Robert Frost recognised the power of emotions in his poems.
Robert Frost unleashed the power of emotion in his poems.

Robert Frost, highlighting the importance of emotion, famously wrote: “No tears in the writer no tears in the reader.”

Although he was referencing a specific emotion, it applies to a range of emotions solicited by great writing – compassion, awe, elation, fear, anxiety, jealousy, and the like. 

Stories that evoke a range of emotions, emotions that are tested against the writer’s own experience, bind the reader to the characters of a story by soliciting identification, sympathy, and empathy in the reader. 

Accomplished writers understand that such novels and screenplays are difficult to put down. The reader is compelled to keep turning the pages in order to discover how those emotions play out.

“Emotion can make or break your story, if poorly rendered.”

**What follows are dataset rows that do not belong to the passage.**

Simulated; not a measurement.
{"formula": "K2CdSnCl6", "space_group": "R3", "property": "relaxed structure and formation energy", "method": {"name": "r²SCAN+rVV10", "program": "dft"}, "notes": ["A learned potential took the relaxation's first steps, and DFT finished it. No distortion of lower symmetry was looked for, except any that an order of spins or orbitals brings, so the crystal may be unstable against one.", "The values with spin–orbit coupling rest on a further run, with no atom moved. All the others leave it out.", "The hull is built from a list of measured and predicted phases of these elements, in the same method. Most of those were relaxed by a learned potential and then loosely by DFT, which in a few left the potential's cell as it was.", "A label such as K1 counts that element's sites, in the structure's order.", "The formation energy is relative to bcc K, hcp Cd, grey Sn and Cl₂ molecules.", "Our list of phases has no other structure of this formula, so none was compared.", "The gap of a halide in r²SCAN+rVV10 is typically 25 to 35% too narrow, by our tests."], "values": {"formation_energy_eV_per_atom": -1.699, "energy_above_hull_meV_per_atom": 46, "cohesive_energy_eV_per_atom": 3.15, "band_gap_eV": 2.66, "gap_is_direct": false, "least_direct_gap_eV": 3.16, "density_g_per_cm3": 3.0, "volume_Å3_per_atom": 28.91, "magnetic_order": "none", "formation_energy_with_spin_orbit_eV_per_atom": -1.695, "band_gap_with_spin_orbit_eV": 2.64, "least_direct_gap_with_spin_orbit_eV": 3.14, "dimensions_of_bonding": 3, "is_polar": true, "nearest_neighbours_Å": {"Cd–Cl": 2.6, "Sn–Cl": 2.78, "K–Cl": 3.09}, "neighbours": {"K1": "6 Cl (3 at 3.09 and 3 at 3.35 Å)", "K2": "6 Cl (3 at 3.10 and 3 at 3.28 Å)", "Cd": "6 Cl (3 at 2.60 and 3 at 2.65 Å) [CdCl₆ octahedron, angles 88 to 95°]", "Sn": "6 Cl (3 at 2.78 and 3 at 2.83 Å) [SnCl₆ octahedron, angles 87 to 97°]", "Cl1": "1 Cd at 2.60 Å, 1 Sn at 2.83 Å and 2 K at 3.10 and 3.35 Å", "Cl2": "1 Cd at 2.65 Å, 1 Sn at 2.78 Å and 2 K at 3.09 and 3.28 Å"}, "lowest_mixture_of_other_formulas": [{"formula": "KCdCl3", "space_group": "Pnma", "share_of_atoms": 0.417, "formation_energy_eV_per_atom": -1.818, "structure_is_from": "the Materials Project"}, {"formula": "KSn2Cl5", "space_group": "I4/mcm", "share_of_atoms": 0.4, "formation_energy_eV_per_atom": -1.514, "structure_is_from": "the Materials Project"}, {"formula": "K4CdCl6", "space_group": "R-3c", "share_of_atoms": 0.183, "formation_energy_eV_per_atom": -2.081, "structure_is_from": "the Materials Project"}], "energy_above_that_mixture_meV_per_atom": 46}, "structure": {"cell": {"a": 7.456, "c": 18.014}, "sites": [["K", "3a", 0, 0, 0], ["K", "3a", 0, 0, 0.5002], ["Cd", "3a", 0, 0, 0.7273], ["Sn", "3a", 0, 0, 0.2281], ["Cl", "9b", 0.0051, 0.4121, 0.4692], ["Cl", "9b", 0.0863, 0.7304, 0.3059]], "relaxed_in": "r²SCAN+rVV10", "before_relaxation": {"source": "a calculated one from the Alexandria database", "space_group": "R3", "cell": {"a": 7.521, "c": 18.753}, "sites": [["K", "3a", 0, 0, 0], ["K", "3a", 0, 0, 0.4992], ["Cd", "3a", 0, 0, 0.7223], ["Sn", "3a", 0, 0, 0.2229], ["Cl", "9b", 0.0031, 0.4121, 0.4625], ["Cl", "9b", 0.0876, 0.7342, 0.3002]]}}, "notes_on_the_results": {"notes": ["Through its 6 Cl, Cd shares corners with 6 Sn. Through its 6 Cl, Sn shares corners with 6 Cd. That count leaves out K.", "No moments survive from a start with parallel spins.", "The band gap is indirect, from the zone-boundary point k = (0, 0.5, 1) to the zone-boundary point k = (0.5, 0, 0.5). The least direct gap lies at the zone-boundary point k = (0.5, 0, 0.5). Here k is in the reciprocal axes of the conventional cell."], "on_the_method": {"known_error": "On compounds with a large volume per atom in our tests, it missed measured formation enthalpies by 0.06 eV per atom and volumes by 1.7% on average. Its competing phases and elements may have used any of our builds. Put on one zero, their energies agreed within 0.13 meV per atom in nine of ten, but about one magnetic run in fifty ended in another state."}}, "run_times": {"relaxation_and_ground_state": ["The learned potential PET-MAD, first guess at the structure, which DFT may not use (10 atoms): 13 s on 4 vCPUs (Intel Xeon).", "r²SCAN+rVV10 single point, 3 runs (10 atoms): from 11 s (3×3×3 k-mesh) to 19 s (5×5×5 k-mesh) on 4 vCPUs (Intel Xeon), summing to 42 s.", "r²SCAN+rVV10 relaxation (10 atoms, 3×3×3 k-mesh, 6 steps): 24 s on 4 vCPUs (Intel Xeon).", "r²SCAN+rVV10 single point with band energies, 2 runs (10 atoms, 3×3×3 k-mesh): 11 s (bands at 17 k-points) and 27 s (bands at 42 k-points) on 4 vCPUs (Intel Xeon).", "r²SCAN+rVV10+SOC single point with band energies (10 atoms, 3×3×3 k-mesh, bands at 7 k-points): 11 s on 16 vCPUs (Intel Xeon).", "Together these used 11 vCPU-minutes."]}}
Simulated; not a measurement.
{"formula": "Cs3Y2PaS6", "space_group": "C2/m", "property": "relaxed structure and formation energy", "method": {"name": "r²SCAN+rVV10", "program": "dft", "known_error": "On compounds of Pa to Cm in our tests, with or without rVV10, it missed over 50 measured formation enthalpies by 0.07 to 0.08 eV per atom and 147 volumes by 2.2% on average. Its competing phases and elements may have used any of our builds. Put on one zero, their energies agreed within 0.13 meV per atom in nine of ten, but about one magnetic run in fifty ended in another state."}, "notes": ["A learned potential took the relaxation's first steps, and DFT finished it. No distortion of lower symmetry was looked for, except any that an order of spins or orbitals brings, so the crystal may be unstable against one.", "The values with spin–orbit coupling rest on a further run, with no atom moved and the spins started along c. All the others leave it out. With Pa to Cm we haven't tested the coupling's effect on the formation energy against measurement, and it can differ much between functionals and between programs.", "The hull is built from a list of measured and predicted phases of these elements, in the same method. Most of those were relaxed by a learned potential and then loosely by DFT, which in a few left the potential's cell as it was.", "In our tests the cohesive energies of 22 transition metals missed by 0.4 eV per atom on average, and a compound carries its elements' errors in proportion.", "In our tests the cohesive energies of Th to Cm missed by up to 1 eV per atom.", "The states at the Fermi level are averaged over about 0.1 eV.", "A label such as Cs1 counts that element's sites, in the structure's order.", "The formation energy is relative to bcc Cs, hcp Y (ferromagnetic in r²SCAN+rVV10, unlike the real metal; the moments lower that metal by about 40 meV per Y atom), tetragonal Pa and orthorhombic S₈.", "Our list of phases has no other structure of this formula, so none was compared.", "Few compounds of Pa have been made, so a missing competing phase is likelier than usual.", "A partly filled 5f shell has several states in r²SCAN, and a calculation can end in one that is up to 0.1 eV per atom above the lowest, with another gap and another ranking of the magnetic orders.", "The moments on protactinium are the spins alone, without the orbital moment, which opposes the spin and is usually as large or larger. The real moments on protactinium, and their order, may be quite different, or they may vanish.", "Protactinium has no stable isotope, so this crystal is radioactive.", "r²SCAN puts the filled 5f levels of protactinium too high and the empty ones too low, which can close a gap.", "r²SCAN+rVV10 can give a metal moments that are too large, or that the real one lacks, and can choose the wrong order."], "structure": {"cell": {"a": 7.036, "b": 12.187, "c": 8.377, "beta": 106.26}, "sites": [["Cs", "2a", 0, 0, 0], ["Cs", "4g", 0, 0.3321, 0], ["Y", "4h", 0, 0.1666, 0.5], ["Pa", "2d", 0, 0.5, 0.5], ["S", "4i", 0.2291, 0, 0.6849], ["S", "8j", 0.2278, 0.3337, 0.6844]], "relaxed_in": "r²SCAN+rVV10", "before_relaxation": {"source": "a calculated one from the Alexandria database", "space_group": "C2/m", "cell": {"a": 7.101, "b": 12.298, "c": 8.434, "beta": 106.29}, "sites": [["Cs", "2a", 0, 0, 0], ["Cs", "4g", 0, 0.3317, 0], ["Y", "4h", 0, 0.1665, 0.5], ["Pa", "2d", 0, 0.5, 0.5], ["S", "4i", 0.2312, 0, 0.6831], ["S", "8j", 0.2258, 0.335, 0.6825]]}}, "values": {"formation_energy_eV_per_atom": -2.014, "energy_above_hull_meV_per_atom": 23, "cohesive_energy_eV_per_atom": 5.04, "band_gap_eV": 0.0, "states_at_fermi_level_per_eV_per_atom": 0.45, "unenhanced_sommerfeld_coefficient_mJ_per_K2_per_mol_of_atoms": 1.06, "density_g_per_cm3": 4.82, "volume_Å3_per_atom": 28.73, "magnetic_order": "antiferromagnetic", "kind_of_order_is_decided_in_this_method": true, "net_moment_μB_per_formula_unit": 0.0, "formation_energy_with_spin_orbit_eV_per_atom": -2.014, "band_gap_with_spin_orbit_eV": 0.0, "states_at_fermi_level_with_spin_orbit_per_eV_per_atom": 0.46, "dimensions_of_bonding": 3, "is_polar": false, "nearest_neighbours_Å": {"Pa–S": 2.77, "Y–S": 2.78, "Cs–S": 3.45}, "neighbours": {"Cs1": "6 S (4 at 3.45 and 2 at 3.46 Å)", "Cs2": "6 S (4 at 3.45 and 2 at 3.46 Å)", "Y": "6 S at 2.78 Å [YS₆ octahedron, angles 86 to 94°]", "Pa": "6 S at 2.77 Å [PaS₆ octahedron, angles 86 to 94°]", "S1": "1 Pa at 2.77 Å, 2 Y at 2.78 Å and 3 Cs at 3.46 Å", "S2": "1 Pa at 2.77 Å, 2 Y at 2.78 Å and 3 Cs at 3.45 Å"}, "lowest_mixture_of_other_formulas": [{"formula": "CsYS2", "space_group": "P6_3/mmc", "share_of_atoms": 0.667, "formation_energy_eV_per_atom": -2.181, "structure_is_by_analogy": true}, {"formula": "Cs2PaS3", "space_group": "C2/m", "share_of_atoms": 0.25, "formation_energy_eV_per_atom": -1.747, "structure_is_by_analogy": true}, {"formula": "PaS", "space_group": "Fm-3m", "share_of_atoms": 0.083, "formation_energy_eV_per_atom": -1.753, "structure_is_by_analogy": true}], "energy_above_that_mixture_meV_per_atom": 23}, "notes_on_the_results": {"notes": ["Through its 6 S, Y shares edges with 3 Y and 3 Pa. Through its 6 S, Pa shares edges with 6 Y. That count leaves out Cs."]}, "run_times": {"relaxation_and_ground_state": ["The learned potential PET-MAD, first guess at the structure, which DFT may not use (12 atoms): 10 s on 4 vCPUs (AMD EPYC).", "r²SCAN+rVV10 single point (12 atoms, 30 k-points, spin-polarised): 21 s on 4 vCPUs (Intel Xeon).", "r²SCAN+rVV10 single point, 13 runs: from 13 s (12 atoms, 180 k-points, light settings) to 2.3 min (24 atoms, 90 k-points, spin-polarised, light settings) on 16 vCPUs, summing to 9.6 min.", "r²SCAN+rVV10 relaxation (12 atoms, 108 k-points, spin-polarised, 4 steps): 27 s on 16 vCPUs (Intel Xeon).", "r²SCAN+rVV10 single point with band energies (24 atoms, 147 k-points, bands at 103 k-points, spin-polarised): 62 s on 16 vCPUs (Intel Xeon).", "r²SCAN+rVV10 single point with density of states (24 atoms, 30 k-points, 240-point k-mesh for the density of states, spin-polarised): 61 s on 16 vCPUs (Intel Xeon).", "r²SCAN+rVV10+SOC single point with density of states (24 atoms, 30 k-points, 240-point k-mesh for the density of states): 2.0 min on 16 vCPUs (Intel Xeon).", "Together these used 3.8 vCPU-hours."]}}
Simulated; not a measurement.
{"formula": "CuFe2(AsO4)2(OH)2", "space_group": "P-1", "property": "relaxed structure and formation energy", "method": {"name": "r²SCAN+U (U = 2.5 eV on Fe)", "program": "dft", "known_error": "On oxides and halides with a U in our tests, it missed measured formation enthalpies by 0.03 eV per atom and volumes by 1% on average. Its competing phases and elements may have used any of our builds. Put on one zero, their energies agreed within 0.13 meV per atom in nine of ten, but about one magnetic run in fifty ended in another state."}, "notes": ["The hull is built from a list of measured and predicted phases of these elements, in the same method. Most of those were relaxed by a learned potential and then loosely by DFT, which in a few left the potential's cell as it was.", "The energies of the metals with a U, and of O₂, F₂ and Cl₂, each have a shift that is fitted to measured formation enthalpies.", "A label such as O1 counts that element's sites, in the structure's order.", "r²SCAN binds monovalent Cu in oxides too weakly against divalent Cu and the metal, by about 0.1 eV for each Cu atom in our test against measurement. So it makes Cu₂O unstable against CuO and Cu, though the real one is stable.", "Its gap is called direct or indirect in the zone of the magnetic cell, which is twice as large as the crystal's primitive cell and folds its bands.", "r²SCAN+U can choose the wrong magnetic order, or give one to a crystal that really has none."], "caution": "Some of these results are doubtful; see the notes after them.", "values": {"formation_energy_eV_per_atom": -1.412, "energy_above_hull_meV_per_atom": 0, "band_gap_eV": 1.95, "gap_is_direct": false, "least_direct_gap_eV": 1.98, "density_g_per_cm3": 4.34, "volume_Å3_per_atom": 10.97, "magnetic_order": "antiferromagnetic", "kind_of_order_is_decided_in_this_method": true, "net_moment_μB_per_formula_unit": 0.0, "dimensions_of_bonding": 3, "is_polar": false, "nearest_neighbours_Å": {"H–O": 0.97, "As–O": 1.67, "Fe–O": 1.91, "Cu–O": 1.94}, "neighbours": {"Cu": "6 O (2 at 1.94, 2 at 1.96 and 2 at 2.54 Å)", "Fe": "6 O at 1.91 to 2.16 Å [FeO₆ octahedron, uneven bonds, angles 73 to 105°]", "H": "1 O at 0.97 Å, facing 1 O at 1.99 Å (O–H···O 142°)", "As": "4 O at 1.67 to 1.72 Å [AsO₄ tetrahedron]", "O1": "1 As at 1.72 Å, 1 Cu at 1.96 Å and 1 Fe at 2.06 Å", "O2": "1 H at 0.97 Å, 1 Cu at 1.94 Å and 2 Fe at 2.07 and 2.16 Å", "O3 and O4": "1 As at 1.67 to 1.68 Å and 1 Fe at 1.91 to 1.94 Å (As–O–Fe 137 to 145°)", "O5": "1 As at 1.69 Å, 1 Fe at 2.00 Å (As–O–Fe 134°) and 1 Cu at 2.54 Å"}, "shortest_distances_of_other_pairs_Å": {"Cu–Fe": 3.03, "Fe–Fe": 3.4}, "lowest_mixture_of_other_formulas": [{"formula": "FeAsO4·2H2O", "space_group": "Pbca", "share_of_atoms": 0.353, "formation_energy_eV_per_atom": -1.339}, {"formula": "Fe4O3(AsO4)2", "space_group": "P-1", "share_of_atoms": 0.333, "formation_energy_eV_per_atom": -1.589, "structure_is_from": "the Materials Project"}, {"formula": "Cu3(AsO4)2", "space_group": "P2_1/c", "share_of_atoms": 0.255, "formation_energy_eV_per_atom": -1.168, "structure_is_from": "the Materials Project"}, {"formula": "FeAsO4", "space_group": "P2_1/c", "share_of_atoms": 0.059, "formation_energy_eV_per_atom": -1.54, "structure_is_from": "the Materials Project"}], "energy_above_that_mixture_meV_per_atom": -22}, "structure": {"cell": {"a": 5.143, "b": 5.293, "c": 7.552, "alpha": 102.77, "beta": 104.02, "gamma": 102.44}, "sites": [["Cu", "1a", 0, 0, 0], ["Fe", "2i", 0.2267, 0.5915, 0.2237], ["H", "2i", 0.2648, 0.3369, 0.8738], ["As", "2i", 0.3182, 0.794, 0.6913], ["O", "2i", 0.0314, 0.7616, 0.772], ["O", "2i", 0.1206, 0.3327, 0.9372], ["O", "2i", 0.2085, 0.7889, 0.4629], ["O", "2i", 0.4411, 0.5295, 0.715], ["O", "2i", 0.4464, 0.911, 0.1709]], "relaxed_in": "r²SCAN+U (U = 2.5 eV on Fe)", "before_relaxation": {"source": "a measured one from the Crystallography Open Database", "space_group": "P-1", "cell": {"a": 5.094, "b": 5.273, "c": 7.572, "alpha": 102.52, "beta": 104.45, "gamma": 102.07}, "sites": [["Cu", "1a", 0, 0, 0], ["Fe", "2i", 0.2234, 0.5936, 0.224], ["H", "2i", 0.222, 0.34, 0.909], ["As", "2i", 0.3175, 0.792, 0.6891], ["O", "2i", 0.0337, 0.7591, 0.7726], ["O", "2i", 0.1265, 0.3353, 0.9405], ["O", "2i", 0.2049, 0.7928, 0.4622], ["O", "2i", 0.4425, 0.5259, 0.7089], ["O", "2i", 0.4418, 0.9159, 0.1729]]}}, "measured": ["Measured at 295 K: a = 5.094 Å, b = 5.273 Å, c = 7.572 Å, α = 102.52°, β = 104.45° and γ = 102.07° (Effenberger, Acta Crystallographica C, 1995; COD 2003571). The relaxed volume is 1.0% larger. In the measured cell, the relaxed fractional coordinates put every atom but H within 0.05 Å of its measured place, and every H within 0.39 Å. A measured place of H is often rough, above all where it was found with X-rays, which hardly see H and put it too near the atom that it is bonded to."], "notes_on_the_results": {"notes": ["DFT reaches this structure both by itself and after a learned potential has taken the relaxation's first steps. No distortion of lower symmetry was looked for, except any that an order of spins or orbitals brings, so the crystal may be unstable against one.", "Through its 6 O, Cu shares edges with 4 Fe, and corners with 4 As. Through its 6 O, Fe shares edges with 2 Cu and 1 Fe, and corners with 4 As. Through its 4 O, As shares corners with 2 Cu and 4 Fe.", "The formation energy is relative to fcc Cu, Fe's fitted energy, H₂ molecules, black As (not its usual form) and O₂'s fitted energy.", "Another structure of this formula, one from the Materials Project in space group P-1 too but with its atoms arranged differently, lies 84 meV per atom above the crystal.", "The relaxed crystal is itself among the listed phases, one from our own calculations.", "Occupations of the d shells' natural orbitals, out of 1 for each spin, with U = 2.5 eV on Fe: Fe, majority 1.00 × 2, 0.99 × 3 and minority 0.23 × 2, 0.10, 0.09, 0.08.", "The crystal has moments on Cu, which has no U, and in our tests on such compounds the gap in r²SCAN+U was typically a third of HSE06's."]}, "run_times": {"relaxation_and_ground_state": ["r²SCAN+U single point, 33 runs (spin-polarised): from 6 s (17 atoms, 60 k-points, light settings) to 31 s (34 atoms, 112 k-points) on 16 vCPUs (AMD EPYC), summing to 7.4 min.", "r²SCAN+U single point (17 atoms, 60 k-points, light settings): 13 s on 4 vCPUs (AMD EPYC).", "r²SCAN+U relaxation, 3 runs (spin-polarised): from 16 s (17 atoms, 60 k-points, 7 steps) to 20 s (34 atoms, 30 k-points, 6 steps) on 16 vCPUs (AMD EPYC), summing to 54 s.", "r²SCAN+U single point with band energies, 2 runs (34 atoms, 112 k-points, spin-polarised): 40 s (bands at 52 k-points) and 48 s (bands at 114 k-points) on 16 vCPUs (AMD EPYC).", "Together these used 2.6 vCPU-hours."]}}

Emotions cross the boundaries of age, gender, race, and even species. Consider the following passage, taken from Margaret Geraghty’s The Novelist’s Guide, in which a character, Violet, tries to come to terms with the death of her beloved dog, Carey. Instead of the writer describing Violet’s feelings of sadness directly, she lets us experience these emotions vicariously through the technique of show-don’t-tell:

“When the vet had gone, Violet knelt down on the worn rug beside Carey’s basket. His was still, his mouth slightly open, one ear bent over like a rose petal, revealing the pink skin inside. He smelt a little. Nothing bad, just the way you’d expect an old dog to smell. […] 

In the end, she […] went to run a bath. Cleanliness was next to Godliness. She’d always believed that. When the bath was full, she went back to Carey, gathered him in her arms, and gently, carefully lowered the stiff little body into the warm water. It was, she reflected, the first time that he hadn’t struggled.”

That last line in particular is a genuine tear-jerker, compacting all the years of love for her dog in one distinguishing moment. 

Significantly, there is no abstract description of Violet’s sadness, her sense of loss. What we have instead is a concrete and specific scene that conveys immediacy by granting us access to Violet’s direct experience. Our hearts and minds jump back to a time when we, perhaps, had lost a beloved pet, helping to make Violet’s loss our loss. 

This technique lies at the heart of creating deep and genuine emotion in the reader and is one of the secrets in welding the reader to the characters in our stories.

Summary

Use emotion to bind readers and audiences to the characters in your stories.